Confronting such a multifaceted individual, it is little wonder that the church attempted, over the centuries, to interpret the words of Scripture so that the faithful not be led astray. Many Catholics can remember the days when simply reading the Bible was discouraged, on the belief that the ordinary faithful did not possess the knowledge or erudition to understand the reality of the man upon whose life their own religious life was based. Instead, we were served up tiny dollops of Scripture each Sunday and immediately told exactly what they meant.
 
Much debate throughout church history has centered on questions concerning, on the one hand, the “person” of Jesus Christ, and, on the other, the “work” he performed. In other words, this debate sought somehow to distinguish between what about Jesus was human and what was divine. The early church struggled to construct a body of teachings about Jesus that stressed his divine nature, and overlooked, if not ignored, his human side, as well as the historical era in which he lived. By the Middle Ages, culminating in the work of Thomas Aquinas (d. 1274), the distinctions became even more marked; Jesus Christ the human being was deemed too immediate, too lowly, for inclusion in teachings about Jesus Christ the Son of the Most High.
 
With the dawning of the Enlightenment in the eighteenth century, as political upheavals, philosophical skepticism, and scientific discoveries challenged what had become the church’s unquestioned religious authority, new approaches to understanding Jesus Christ were born.

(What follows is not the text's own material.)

Calculated properties

Si27C18O45H54 model of organosilicate glass (SiCOH) with a methyl-to-silicon ratio of 2:3, one Xe atom, at the migration bottleneck of one glass model, centred 1.86 Å from the nearest atom before gas insertion, tightest contact 3.00 Å from guest Xe to host H by r²SCAN on r²SCAN+rVV10 geometries (remark: not checked against measurements; the glass is a bond-switching model; one of the path's saddles is unconfirmed, so the barrier may be too low; a lower path may be missing) => E_a for permeation (highest transition state on the easiest route through the glass vs. the free gas) 0.79 eV, E_TS − E_min for diffusion (TS: highest point of the easiest path through the glass, min: lowest-energy site) 0.67 eV
densified amorphous SiO2, one HF molecule by r²SCAN on r²SCAN+rVV10 geometries (remark: not checked against measurements; the glass is a bond-switching model; in some cells a lower path may be missing) => median of E_TS − E_gas for permeation over 5 cells (TS: highest point of the easiest path through the glass, gas: free-gas reference state) 0.72 eV, median diffusion barrier over 5 cells (highest point on the lowest-barrier path through the glass, relative to the lowest-energy site) 1.03 eV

PBEsol ΔSCF on HSE06 geometries gives a C atom (bonded to 1 O at 1.57 Å and 3 Si at 1.92 to 2.00 Å; 2.0 Å from the defect's centre; 0.8 Å into the 4H-SiC from the interface at the C face (000-1) of 4H-SiC) at interstitial H (charge +1; 0.8 Å into the amorphous SiO2 from the interface at the C face (000-1) of 4H-SiC) in a stack of nitrided SiO2 on the 4H-SiC{0001} faces (remark: atoms' shifts narrowly missed their lab check; one small model of the interface; a final state kept from drawing electrons into an empty level) a defect-induced shift in the C 1s binding energy of the same atom of 0.78 eV, a C 1s core-level shift in the initial-state approximation, with respect to the same atom in the absence of the defect of 0.87 eV and a screening part of the defect-induced C 1s core-level shift (same atom, with vs. without the defect) of -0.09 eV. PBEsol ΔSCF on r²SCAN+rVV10 geometries gives a C atom (in C6H16NSi; bonded to 3 H and C; one of 4 alike) of reacted SiH3(NiPr2) (split into C6H16NSi (on O) and H (on Hf)) on bare monoclinic HfO2(-111) (coverage 0.76 per nm²) (remark: not checked against measurements; other products may be lower) a C 1s core-level shift with respect to C bound to 3 H and another C in gaseous SiH3(NiPr2) of -0.23 eV.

These ideas were opposed bitterly by the church for over a century, which maintained that it alone—not human reason, historical research, or scientific fact—could plumb the depths of the mystery of Jesus Christ.
 
It was not until the Second Vatican Council (1962–1965) that Jesus Christ was “released” from the shrouds of mystery and doctrinal exactitude imposed by centuries of church intervention, and a new appreciation—indeed, a reintegration—of the historical and divine man begun. Even so, many Catholics alive today—myself among them—were taught to set Jesus Christ apart from and above them, convinced that it was nothing short of sacrilegious to bid him come down from a tabernacle on an altar, or a throne in heaven, and into our lives.
 
The past twenty-five years have dramatically changed how we regard Jesus Christ. As the theologian David Tracy notes, more has been written about Jesus in that comparatively short period than had been written in the 1,975 years preceding them.2 Archaeological discoveries in the cities and villages where Jesus preached and lived, interpreted by a new generation of biblical scholars, have given us a much clearer understanding of this man—placing him not only in a historical and cultural context, but in an even more accurate religious one. Where once this field of “Jesus studies” was the domain of a small group of academics and theologians, many of today’s Catholic seekers, struggling with their own religious beliefs, are hungry to understand who Jesus really was in hopes of making him an integral and active part of their lives. Marcus J. Borg, a leading Jesus scholar, observes of these seekers, “For them, their childhood understanding of Jesus and the Bible at some point stopped working, but their religious interest remains.”
 
We Good Enough Catholic lay people are not alone on the path of discovering who Jesus was and is. The majority of Catholic priests and nuns were themselves schooled in the same limited view. “I love that experience of these different parts of Jesus that seem strange to me for long periods, and then all of a sudden become familiar,” says Father William Kenneally,4 the pastor of St. Gertrude’s, one of Chicago’s most vibrant parishes.